There are a whole bunch of reasons. Lots of them based on protecting processes from each other, and access control to hardware. Some major practical reasons, like dealing well with dynamic memory allocation. With linear physical addressing you'd end up with major fragmentation quickly and would have to return a range of addresses or something for any large allocation request - a nightmare for development. It makes the concept of 'swapping' possible; without virtual memory when you run out of physical memory, well you're screwed. It's difficult to implement a modern multitasking OS without a proper MMU and virtual memory.

If thats true, what conditions have to occur in the processor in order for it to throw a segmentation fault, and in what form (certain flags have to be on, and it inserts an int?)
If the address isn't mapped in the page table, or you don't have the access to it you're trying to use, the processor will throw an exception. The OS/runtime can trap it and do what it wants, but doing anything other than kill the program isn't usually the right thing to do. A segfault indicates a major problem.
 
There must be some kernel calls that allow you to test if a certain address has been malloc'ed and by what PID
 
thank you for those quick responses. couple questions:

does this mean when my stack pointer is pointing to 0x7FFF0180dbc0, that this does not correlate to my actual memory (ie, i have 2gb of memory, so it starts at 0x0 and goes to 0x80000000 ...) .... lol, i just answered my own question while typing that, that obviously doesn't make sense 0x7fff0180dbc0 is far out of range of 0x80000000 and even out of range of the limit of a 32bit system.

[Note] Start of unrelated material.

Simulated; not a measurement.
{"formula": "Ba2SrIn", "space_group": "P4mm", "property": "Bader charges", "method": {"name": "r²SCAN, with Bader's analysis of the density", "program": "our DFT code", "known_error": "In our tests on over 100 crystals, our DFT code's and VASP's mean charges of an element differed by 0.01 e in the median, and by about 0.3 e at most, in perchlorates, where our DFT code's match a calculation with all the electrons."}, "notes": ["Sites are numbered by element in the order of the structure's list, and are given only where an element's atoms differ by 0.05 e or more.", "A Bader charge is not an oxidation state: in a salt it's usually smaller, and in an alloy it also counts how the atoms share the space.", "Our own script averages the atoms' charges, and gives any maximum of the density on a bond between two like atoms of a non-metal or metalloid to those atoms.", "Electrons between the atoms, as in an electride, count as an atom's unless the density has a maximum there."], "caution": "The crystal's structure or ground state is in some doubt; see the notes after the results.", "values": {"mean_charges_e": {"Ba": 0.47, "Sr": 0.84, "In": -1.77}, "charges_of_unlike_sites_e": {"Ba1": 0.87, "Ba2": 0.06}, "mean_basin_volumes_Å3": {"Ba": 53.2, "Sr": 36.1, "In": 57.3}}, "structure": {"cell": {"a": 4.172, "c": 11.472}, "sites": [["Ba", "1a", 0, 0, 0], ["Ba", "1b", 0.5, 0.5, 0.3355], ["Sr", "1a", 0, 0, 0.6457], ["In", "1b", 0.5, 0.5, 0.8088]], "relaxed_in": "r²SCAN", "starting_structure": "a calculated one from the Alexandria database"}, "ground_state": {"method": "r²SCAN", "program": "our DFT code", "energy_above_hull_meV_per_atom": 49, "magnetic_order": "antiferromagnetic"}, "notes_on_the_results": {"notes": ["The remaining notes are on the crystal's structure and ground state.", "Only some starts reach its moments, and DFT often gives such a metal moments that the real one lacks, so this one's may not be real.", "Against the structure on which the magnetic orders were first compared, the lowest one's relaxation strains the crystal by up to 2.8%."]}, "run_times": {"this_property": ["Our DFT code, r²SCAN single point with Bader charges (8 atoms, 288 k-points, spin-polarised): 55 s on 16 vCPUs (Intel Xeon)."]}}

edit: wait. so why does the OS remap those address. whats the point? why doesn't the OS just tell programs the exact addresses they can or can't access. Also, does this imply that every time i access the memory, ontop of the fact that memory is slow, there's also a delay for the OS to check that i have access to that memory, or is it hardwired somehow?


does that mean that my instruction pointer can never point to an address in the .data segment? I suppose i could test this by attempting to jump to an address in .data segment

wait, you mean executable code is never loaded to a swap partition or pagefile, but instead if the program needs to be moved back to memory it just loads back from the original executable?
( i dont think i understood you correctly, cause that would imply me deleting the file while it was a current process but paged to the drive would cause it to crash once it started executing again)

Memory mapping doesn't work that way. Your OS will map different segments of virtual memory to different segments of physical memory. You can't just say 0 to some amount based on how much memory you have. And yes, some virtual address that you provide does not necessarily map to a physical address since the OS must map that memory for you in some low-level call to memory allocation.
 
In Windows you are typically prevented from deleting the file in the first place, which causes no end of annoyance for users. One thing that constantly drives me nuts and still hasn't been fixed...

On the *nix side, the OS keeps track of open file handles, and while it unlinks the file from the directory tree, the data and inode structure remains on disk until the last file handle is closed. This also lets the OS deal properly with files that are moved or replaced while being accessed.
Tell me: in this scenario, how do Linux systems deal with the opportunity for mis-matched code? The reason that Windows doesn't allow the in-flight replacement trick is because it causes complexity. I'm wondering how (and if, really) Linux systems have that completely sorted.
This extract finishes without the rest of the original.